How Machine Learning Uses Electoral Campaigns to Understand MPs' Language
The increasing number of publications employing text as the main source of data goes hand in hand with the development of new methods of analysis, using machine learning tools. In their last paper appeared on Political Analysis, Massimo Morelli (Bocconi Department of Economics), Moritz Osnabrügge (Durham University), and Elliott Ash (ETH Zurich), developed a way to analyze text coming from parliamentary speeches relying on already coded text from electoral campaign materials.
This new "cross-domain" method offers several advantages, such as the abatement of costs and the reliance on a body of text already coded by expert researchers. The authors also apply this new method to parliamentary speeches in New Zealand, finding that female MPs discuss welfare-related topics significantly more often than their male counterpart.
Most of the existing studies employing text analysis employ the so-called "within-domain" supervised learning. This method requires the software to be trained on a hand-coded subsample of text in order to expand the method used by an experienced researcher on larger bodies of text. Unfortunately, these methods have two main limitations: the subsample where the machine is trained needs to be of the same kind as the larger body (that's why it is called within-domain) and a human coder is still required to perform the initial annotations on the subsample. In particular, the cost of human coding can be pretty steep and may put additional weight on the investigator's budget constraints.
To obviate these limitations many scholars have employed so-called unsupervised topic models where an algorithm provides an interpretable probability distribution regarding which topic a body of text is expected to be about. This method does not require hand-made text coding. However, the authors argue that even if it can deliver interesting results, it also has a few limitations. In particular, the results of these models are not easy to interpret, do not work on multilingual corpora and can be more sensitive to unobserved perturbations in the data.
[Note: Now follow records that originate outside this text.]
Relaxed structures: NbAlN2

One point defect at a time was put into strained NbAlN2: Nb vacancy; Nb-on-Al antisite. The perfect cell has 36 atoms. Its lattice was held, and the atoms relaxed.

NbAlN2 (P-3m1), under +2.4% of biaxial strain in the (0001) plane (on the ordered crystal's own axes), relaxed in PBE:
{"group": "P-3m1", "cell": {"a": 2.977, "c": 5.315}, "sites": [["Al", "1a", 0, 0, 0], ["N", "2d", "1/3", "2/3", 0.2192], ["Nb", "1b", 0, 0, 0.5]]}

A neutral Nb vacancy in NbAlN2 (P-3m1), under +2.4% of biaxial strain in the (0001) plane (on the ordered crystal's own axes), 36-atom cell, relaxed in PBE:
{"group": "R-3m", "cell": {"a": 8.93, "c": 15.945}, "sites": [["Al", "3b", 0, 0, 0.5], ["Al", "6c", 0, 0, 0.128], ["Al", "18g", 0, 0.3403, 0.5], ["N", "18h", 0.0991, 0.5496, 0.5769], ["N", "18h", 0.1033, 0.5516, 0.9053], ["N", "18h", 0.1111, 0.2222, 0.577], ["Nb", "6c", 0, 0, 0.3258], ["Nb", "18f", 0, 0.3413, 0]]}

A neutral Nb-on-Al antisite in NbAlN2 (P-3m1), under +2.4% of biaxial strain in the (0001) plane (on the ordered crystal's own axes), 36-atom cell, relaxed in PBE:
{"group": "R-3m", "cell": {"a": 8.93, "c": 15.945}, "sites": [["Al", "6c", 0, 0, 0.3339], ["Al", "18f", 0, 0.338, 0], ["N", "18h", 0.105, 0.5525, 0.741], ["N", "18h", 0.1094, 0.5547, 0.4068], ["N", "18h", 0.1111, 0.5555, 0.0717], ["Nb", "3a", 0, 0, 0], ["Nb", "3b", 0, 0, 0.5], ["Nb", "6c", 0, 0, 0.1695], ["Nb", "18g", 0, 0.3275, 0.5]]}
Relaxed structures: In3NPAs

Superlattices of In3NPAs and In3NPSb were built with (0001) interfaces. Each has n planes of As and then n of Sb, and n was varied. Indices refer to the conventional cell of the ordered crystal (P3m1). Each stands free: its atoms and lattice relaxed, so the two kinds of layer share one in-plane lattice. The two pure crystals are given unstrained, in the same structure.

In6N2P2SbAs (P3m1), 2 + 2 superlattice, relaxed in PBE (Quantum ESPRESSO) (doubtful: the k-mesh, or the interpolation on it, may be too coarse):
{"group": "P3m1", "cell": {"a": 4.066, "c": 41.282}, "sites": [["As", "1a", 0, 0, 0.6892], ["As", "1a", 0, 0, 0.932], ["In", "1a", 0, 0, 0.2538], ["In", "1a", 0, 0, 0.5113], ["In", "1a", 0, 0, 0.7537], ["In", "1a", 0, 0, 0.9963], ["In", "1b", "1/3", "2/3", 0.1468], ["In", "1b", "1/3", "2/3", 0.4041], ["In", "1b", "1/3", "2/3", 0.6621], ["In", "1b", "1/3", "2/3", 0.9048], ["In", "1c", "2/3", "1/3", 0.0817], ["In", "1c", "2/3", "1/3", 0.3398], ["In", "1c", "2/3", "1/3", 0.5972], ["In", "1c", "2/3", "1/3", 0.839], ["N", "1b", "1/3", "2/3", 0.0952], ["N", "1b", "1/3", "2/3", 0.3522], ["N", "1b", "1/3", "2/3", 0.6091], ["N", "1b", "1/3", "2/3", 0.8521], ["P", "1c", "2/3", "1/3", 0.0191], ["P", "1c", "2/3", "1/3", 0.2761], ["P", "1c", "2/3", "1/3", 0.5332], ["P", "1c", "2/3", "1/3", 0.7762], ["Sb", "1a", 0, 0, 0.1839], ["Sb", "1a", 0, 0, 0.441]]}
Relaxed structures: Fm-3m Th(100) on Fddd TiSi2(010)

5 cells of Th(100) on 3 of TiSi2(010), with [001] along [101]; the film is strained by +0.0% and −3.3% in the plane and +3.8% along its normal. The learned potential PET-MAD placed the film on the substrate, for up to three pairs of terminations. DFT then relaxed up to 6 Å on each side of the interface, with the rest of the substrate held and the rest of the film rigid, and the same atoms of each slab alone.

The interface (Si36Th25Ti18), relaxed in r2SCAN+rVV10:
79
Lattice="-2.3886 4.2541 0 -11.9431 -4.2541 0 0 0 38.4" pbc="T T F"
Si -8.37 -2.139 7.632
Si -5.982 2.115 7.632
Si -1.204 2.115 7.632
Ti -14.326 -0.002 8.165
Ti -9.549 -0.002 8.165
Ti -4.772 -0.002 8.165
Si -10.749 -2.124 8.907
Si -5.972 -2.124 8.907
Si -3.583 2.13 8.907
Si -11.941 0.001 9.311
Si -7.164 0.001 9.311
Si -2.387 0.001 9.311
Ti -8.362 -2.126 10.239
Ti -5.974 2.128 10.239
Ti -1.197 2.128 10.239
Si -9.555 0.001 10.922
Si -4.778 0.001 10.922
Si -0.001 0.001 10.922
Si -10.752 -2.128 11.479
Si -5.975 -2.128 11.479
Si -3.586 2.126 11.479
Ti -11.943 0.001 12.212
Ti -7.166 0.001 12.212
Ti -2.388 0.001 12.212
Si -8.36 -2.127 12.937
Si -5.972 2.127 12.937
Si -1.194 2.127 12.937
Si -9.555 0 13.558
Si -4.777 0 13.558
Si 0 0 13.558
Ti -10.749 -2.127 14.345
Ti -5.978 -2.128 14.264
Ti -3.577 2.129 14.264
Si -7.19 -0.008 14.955
Si -2.365 0.01 14.955
Si -11.943 0.001 15.081
Si -5.972 2.128 15.527
Si -13.133 -2.111 15.618
Si -8.365 -2.141 15.618
Ti -4.778 0.001 16.325
Ti -11.932 -4.229 16.471
Ti -9.566 -0.023 16.471
Si -8.314 2.1 16.959
Si -3.629 2.156 16.959
Si -10.749 -2.126 17.457
Si -7.002 -0.13 17.48
Si -2.554 0.132 17.479
Si -11.943 0.001 17.684
Ti -5.972 2.127 18.267
Ti -8.294 -2.107 18.362
Ti -1.26 2.107 18.362
Si -4.776 0.002 19.13
Si -8.385 0.866 19.059
Si -3.556 3.393 19.057
Th -11.022 -3.7 20.364
Th -10.474 -0.551 20.361
Th -6.954 -1.223 20.888
Th -2.597 1.23 20.89
Th -5.968 2.131 21.135
Th -9.085 -2.555 23.44
Th -12.407 -1.691 23.439
Th -4.775 0.004 23.51
Th -8.198 0.812 23.479
Th -3.74 3.451 23.48
Th -11.222 -3.825 25.967
Th -6.923 -1.273 25.967
Th -10.267 -0.422 25.967
Th -2.623 1.28 25.967
Th -5.967 2.131 25.967
Th -9.078 -2.544 28.503
Th -12.422 -1.694 28.503
Th -4.778 0.008 28.503
Th -8.122 0.859 28.503
Th -3.823 3.411 28.503
Th -11.236 -3.82 30.922
Th -6.937 -1.268 30.922
Th -10.281 -0.417 30.922
Th -2.637 1.285 30.922
Th -5.981 2.136 30.922

The strained slab of Fm-3m Th(100) alone (Th25), relaxed in r2SCAN+rVV10:
25
Lattice="-2.3886 4.2541 0 -11.9431 -4.2541 0 0 0 23.04" pbc="T T F"
Th -11.201 -3.81 6.405
Th -6.902 -1.258 6.405
Th -10.245 -0.407 6.405
Th -2.602 1.295 6.405
Th -5.946 2.145 6.405
Th -9.051 -2.534 8.921
Th -12.396 -1.683 8.921
Th -4.752 0.018 8.921
Th -8.096 0.869 8.921
Th -3.797 3.422 8.921
Th -11.199 -3.811 11.482
Th -6.9 -1.259 11.482
Th -10.244 -0.408 11.482
Th -2.6 1.294 11.482
Th -5.944 2.144 11.482
Th -9.054 -2.531 14.018
Th -12.399 -1.68 14.018
Th -4.755 0.022 14.018
Th -8.099 0.873 14.018
Th -3.799 3.425 14.018
Th -11.213 -3.806 16.437
Th -6.913 -1.254 16.437
Th -10.258 -0.403 16.437
Th -2.614 1.298 16.437
Th -5.958 2.149 16.437
Relaxed structures: MgHgZn2Te4

In MgHgZn2Te4, every Te atom was replaced by S or Se. Each began in the structure of MgHgZn2Te4, and the atoms and the lattice relaxed within its symmetry.

MgHgZn2Te4 (P-4m2), relaxed in HISS:
{"group": "P-4m2", "cell": {"a": 4.44, "c": 12.663}, "sites": [["Hg", "1a", 0, 0, 0], ["Mg", "1d", 0, 0, 0.5], ["Te", "2g", 0, 0.5, 0.1349], ["Te", "2g", 0, 0.5, 0.6319], ["Zn", "2f", 0.5, 0.5, 0.2508]]}

MgHgZn2S4 (P-4m2), relaxed in PBEsol:
{"group": "P-4m2", "cell": {"a": 3.913, "c": 11.211}, "sites": [["Hg", "1a", 0, 0, 0], ["Mg", "1d", 0, 0, 0.5], ["S", "2g", 0, 0.5, 0.1426], ["S", "2g", 0, 0.5, 0.6293], ["Zn", "2f", 0.5, 0.5, 0.2559]]}

MgHgZn2S4 (P-4m2), relaxed in r2SCAN:
{"group": "P-4m2", "cell": {"a": 3.933, "c": 11.289}, "sites": [["Hg", "1a", 0, 0, 0], ["Mg", "1d", 0, 0, 0.5], ["S", "2g", 0, 0.5, 0.1436], ["S", "2g", 0, 0.5, 0.6277], ["Zn", "2f", 0.5, 0.5, 0.257]]}

MgHgZn2S4 (P-4m2), relaxed in HISS:
{"group": "P-4m2", "cell": {"a": 3.929, "c": 11.227}, "sites": [["Hg", "1a", 0, 0, 0], ["Mg", "1d", 0, 0, 0.5], ["S", "2g", 0, 0.5, 0.1414], ["S", "2g", 0, 0.5, 0.628], ["Zn", "2f", 0.5, 0.5, 0.256]]}

MgHgZn2Se4 (P-4m2), relaxed in PBEsol:
{"group": "P-4m2", "cell": {"a": 4.109, "c": 11.754}, "sites": [["Hg", "1a", 0, 0, 0], ["Mg", "1d", 0, 0, 0.5], ["Se", "2g", 0, 0.5, 0.1405], ["Se", "2g", 0, 0.5, 0.63], ["Zn", "2f", 0.5, 0.5, 0.2546]]}

MgHgZn2Se4 (P-4m2), relaxed in r2SCAN:
{"group": "P-4m2", "cell": {"a": 4.129, "c": 11.826}, "sites": [["Hg", "1a", 0, 0, 0], ["Mg", "1d", 0, 0, 0.5], ["Se", "2g", 0, 0.5, 0.1415], ["Se", "2g", 0, 0.5, 0.6285], ["Zn", "2f", 0.5, 0.5, 0.2556]]}

MgHgZn2Se4 (P-4m2), relaxed in HISS:
{"group": "P-4m2", "cell": {"a": 4.123, "c": 11.768}, "sites": [["Hg", "1a", 0, 0, 0], ["Mg", "1d", 0, 0, 0.5], ["Se", "2g", 0, 0.5, 0.1394], ["Se", "2g", 0, 0.5, 0.629], ["Zn", "2f", 0.5, 0.5, 0.2545]]}
Relaxed surfaces of Y4Ti3O12 (R-3)

Miller indices refer to the conventional cell with roughly a = 5.5 Å, c = 25.3 Å. A slab's termination, or an adsorbate's site, needn't be the most stable one. Unless it was free, the lattice is the bulk crystal's, which may come from another functional.

A (0001) slab (12 O, 3 Ti and 4 Y atoms), relaxed in r2SCAN with the first 9 atoms held:
19
Lattice="5.4244 0 0 -2.7122 4.6977 0 0 0 22.3705" pbc="T T F"
Y 2.712 1.566 8.68
O 0.469 1.582 8.893
O -1.577 3.5 8.893
O 1.107 4.313 8.893
Ti 0 0 9.935
O 1.605 0.385 10.977
O 4.289 1.197 10.977
O 2.243 3.116 10.977
Y 0 3.132 11.191
O 2.15 0.02 6.818
O 4.339 1.851 6.814
O 1.654 2.829 6.819
Y -2.711 4.697 6.915
Ti 0 3.132 7.539
Ti 2.712 1.565 12.331
Y -0.001 0.001 12.955
O 1.058 1.869 13.051
O -1.628 2.847 13.056
O 0.562 4.678 13.051

A (0001) slab with CO added as an adsorbate (1 C, 13 O, 3 Ti and 4 Y atoms), relaxed in r2SCAN with the first 5 atoms held:
21
Lattice="5.4244 0 0 -2.7122 4.6977 0 0 0 22.3705" pbc="T T F"
O 2.15 0.02 6.818
O 4.339 1.851 6.814
O 1.654 2.829 6.819
Y -2.711 4.697 6.915
Ti 0 3.132 7.539
Y 2.713 1.566 8.486
O 0.508 1.492 8.835
O -1.669 3.513 8.835
O 1.165 4.387 8.842
Ti 0.004 0.001 9.981
O 1.562 0.31 11.136
O 4.39 1.193 11.137
O 2.21 3.207 11.14
Y 0.011 3.134 11.553
Ti 2.722 1.566 12.399
Y 0.011 0.007 13.062
O 3.263 0.008 13.21
O 1.102 1.885 13.199
O -1.617 2.815 13.198
C -1.61 4.366 15.542
O -0.94 4.079 16.398

A (0001) slab with CO added as an adsorbate (1 C, 13 O, 3 Ti and 4 Y atoms), relaxed in r2SCAN with the first 5 atoms held:
21
Lattice="5.4244 0 0 -2.7122 4.6977 0 0 0 22.3705" pbc="T T F"
O 2.15 0.02 6.818
O 4.339 1.851 6.814
O 1.654 2.829 6.819
Y -2.711 4.697 6.915
Ti 0 3.132 7.539
Y 2.712 1.566 8.485
O 0.508 1.491 8.836
O -1.67 3.512 8.837
O 1.164 4.387 8.84
Ti 2.711 4.696 9.981
O 1.552 0.307 11.141
O 4.38 1.19 11.136
O 2.201 3.202 11.137
Y 0.002 3.13 11.554
Ti 2.712 1.564 12.398
Y 0.001 0.005 13.062
O 3.253 0.008 13.216
O 1.092 1.884 13.199
O 3.798 2.813 13.196
C -1.558 4.39 15.507
O -0.859 4.122 16.345

A (0001) slab with H2O added as an adsorbate (2 H, 13 O, 3 Ti and 4 Y atoms), relaxed in r2SCAN with the first 5 atoms held:
22
Lattice="5.4244 0 0 -2.7122 4.6977 0 0 0 22.3705" pbc="T T F"
O 2.15 0.02 6.818
O 4.339 1.851 6.814
O 1.654 2.829 6.819
Y -2.711 4.697 6.915
Ti 0 3.132 7.539
Y 2.709 1.56 8.513
O 0.489 1.542 8.805
O -1.676 3.522 8.843
O 1.178 4.361 8.905
Ti 0.011 0.081 9.994
O 1.795 0.515 10.815
O 4.43 1.305 11.068
O 2.36 3.364 11.255
Y 0.064 3.223 11.355
Ti 2.64 1.543 12.208
O 1.051 1.899 12.989
O 3.152 0.035 13.055
O -1.567 2.832 13.28
Y 5.324 0.052 13.448
H -1.062 2.654 14.085
O 5.231 0.327 15.438
H 4.991 0.308 16.361

A (0001) slab with H2O added as an adsorbate (2 H, 13 O, 3 Ti and 4 Y atoms), relaxed in r2SCAN with the first 5 atoms held:
22
Lattice="5.4244 0 0 -2.7122 4.6977 0 0 0 22.3705" pbc="T T F"
O 2.15 0.02 6.818
O 4.339 1.851 6.814
O 1.654 2.829 6.819
Y -2.711 4.697 6.915
Ti 0 3.132 7.539
Y 2.713 1.567 8.485
O 0.508 1.494 8.835
O -1.67 3.513 8.838
O 1.163 4.385 8.84
Ti 5.42 0.003 9.982
O 1.551 0.317 11.135
O 4.371 1.196 11.124
O 2.2 3.211 11.14
Y -0.005 3.136 11.541
Ti 2.703 1.57 12.38
Y 5.411 0.015 13.089
O 3.235 0.017 13.216
O 1.092 1.901 13.191
O -1.617 2.801 13.191
H -1.224 3.691 14.922
O -1.712 4.454 15.288
H 1.661 0.456 15.352

A (0001) slab (12 O, 3 Ti and 4 Y atoms), relaxed in r2SCAN with the first 5 atoms held:
19
Lattice="5.4244 0 0 -2.7122 4.6977 0 0 0 22.3705" pbc="T T F"
O 2.15 0.02 6.818
O 4.339 1.851 6.814
O 1.654 2.829 6.819
Y -2.711 4.697 6.915
Ti 0 3.132 7.539
Y 2.711 1.567 8.486
O 0.507 1.491 8.834
O -1.673 3.513 8.835
O 1.164 4.389 8.841
Ti 0.001 0.001 9.979
O 1.554 0.307 11.138
O 4.387 1.193 11.143
O 2.2 3.207 11.144
Y 0.001 3.133 11.572
Ti 2.714 1.567 12.412
Y 0.001 0.002 13.04
O 3.263 0.008 13.207
O 1.088 1.869 13.206
O 3.784 2.825 13.209
Relaxed structures from a DFT study of these cases:
- bulk wurtzite Zn0.67Mg0.33O; ordered alloy with zigzag chains of the rarer cation, stress-free
- bulk fcc Al; stress-free
- a shorted capacitor of wurtzite Zn0.67Mg0.33O (0001) between Al(111) electrodes; 8 cation planes thick, ordered alloy with zigzag chains of the rarer cation, fcc Al strained to fit the film, single domain

They can include metastable forms, forms that only their symmetry keeps from distorting, and reference structures, such as a clean host or a free molecule. Many lattices were held, and may come from another functional. Learned potentials proposed many of the starting structures, and made any amorphous part.

The film's bulk crystal (MgZn2O3), relaxed in r2SCAN+rVV10 with the lattice free:
{"group": "Cmc2_1", "cell": {"a": 9.716, "b": 5.607, "c": 5.167}, "sites": [["Mg", "4a", 0, 0.3299, 0.997], ["O", "4a", 0, 0.3375, 0.6164], ["O", "8b", 0.166, 0.1653, 0.1161], ["Zn", "8b", 0.1668, 0.1689, 0.4997]]}

A periodic stack of film and electrode (20 Al, 8 Mg, 24 O and 16 Zn atoms), relaxed in r2SCAN+rVV10 with its third lattice vector free:
68
Lattice="5.6074 0 0 -2.8037 4.8578 0 0.0428 0.7511 33.5656" pbc="T T T"
Zn 2.692 1.447 0.135
O 5.571 0.054 1.862
O -0.054 3.305 1.987
O 2.747 1.673 2.078
Zn 4.648 1.668 2.562
Zn 1.816 3.325 2.57
Mg -1.004 4.902 2.607
O 4.623 1.672 4.544
O 1.811 3.325 4.55
O -1.024 4.917 4.568
Zn 2.744 1.691 5.142
Zn -0.06 3.297 5.163
Mg 2.727 4.928 5.191
O 2.744 1.673 7.13
O -0.06 3.295 7.145
O 2.751 4.914 7.147
Mg -0.99 4.915 7.739
Zn 4.612 1.673 7.758
Zn 1.814 3.292 7.756
O 4.616 1.654 9.74
O 1.813 3.305 9.739
O -1.019 4.909 9.703
Zn 2.732 1.661 10.315
Zn -0.071 3.297 10.312
Mg 2.748 4.908 10.376
O 2.729 1.642 12.29
O -0.076 3.308 12.288
O 2.772 4.907 12.369
Zn 4.595 1.698 12.887
Zn 1.791 3.253 12.882
Mg -0.957 4.903 12.989
O 1.729 3.25 14.848
O 4.528 1.707 14.859
O -1.007 4.905 14.982
Mg 2.649 4.911 15.331
Zn 2.723 1.707 15.665
Zn -0.099 3.231 15.667
O 2.618 4.862 17.288
Zn 1.759 3.081 17.623
Mg -1.102 4.848 17.764
Zn -0.643 1.83 17.971
O -1.274 4.337 19.725
O 1.5 4.186 19.801
Al 0.074 3.141 20.253
Al 4.287 0.987 20.638
Al 2.941 3.343 20.58
Al 1.542 0.994 20.815
Al 4.355 2.683 22.892
Al 1.498 2.684 23.016
Al 0.136 5.082 22.978
Al 2.909 5.073 22.955
Al 0.053 1.834 25.331
Al 2.886 1.834 25.29
Al -1.33 4.273 25.326
Al 1.463 4.29 25.357
Al 2.871 3.46 27.586
Al 1.466 1.033 27.673
Al 4.286 1.055 27.739
Al 0.079 3.456 27.677
Al 2.713 5.271 30.041
Al 0.047 5.228 30.052
O -1.446 4.403 30.698
O 2.742 2.028 30.817
O -0.055 1.823 31.255
Al 1.37 2.965 31.589
Al 4.115 2.88 31.659
Mg 0.036 0.859 33.447
Zn -0.024 4.272 33.559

In an attempt to obviate the problems connected to both traditional coding and unsupervised topic models, the authors have implemented a method of supervised learning which gets trained on the Manifesto Project (a repository of coded and analyzed text coming from electoral policy statements and speeches of several different countries) and applied to a different domain, which is parliamentary speeches. This provides a large body of multilingual text which is already coded by experienced researchers on several political aspects such as economic planning, environment and many others. This way, Morelli and co-authors can overcome the need for new hand-made coding in the study of parliamentary speeches. Clearly, as of today, the method can be applied only on corpora which are linguistically adjacent to the original coded text. Nonetheless, it delivers promising results when compared to traditionally analyzed text.
Finally, the authors illustrate two cross-domain applications of this method. First, they find that after the 1993 electoral reform in New Zealand, parliamentary speeches showed increasing attention on issues connected to political authority such as political stability and party competence. This is likely connected with the fact that the transition toward a proportional electoral system has incentivized the creation of new parties and the formation of alliances, and has changed the overall experience of political stability in the country. Then, they also study how the gender of parliamentarians is related to debate participation on certain topics. In particular, they find that women speak significantly more about welfare whereas men are more concerned about external relations and foreign policy.
Moritz Osnabrügge, Elliott Ash, Massimo Morelli, "Cross-Domain Topic Classification for Political Texts." Political Analysis, Early View, DOI: https://doi.org/10.1017/pan.2021.37.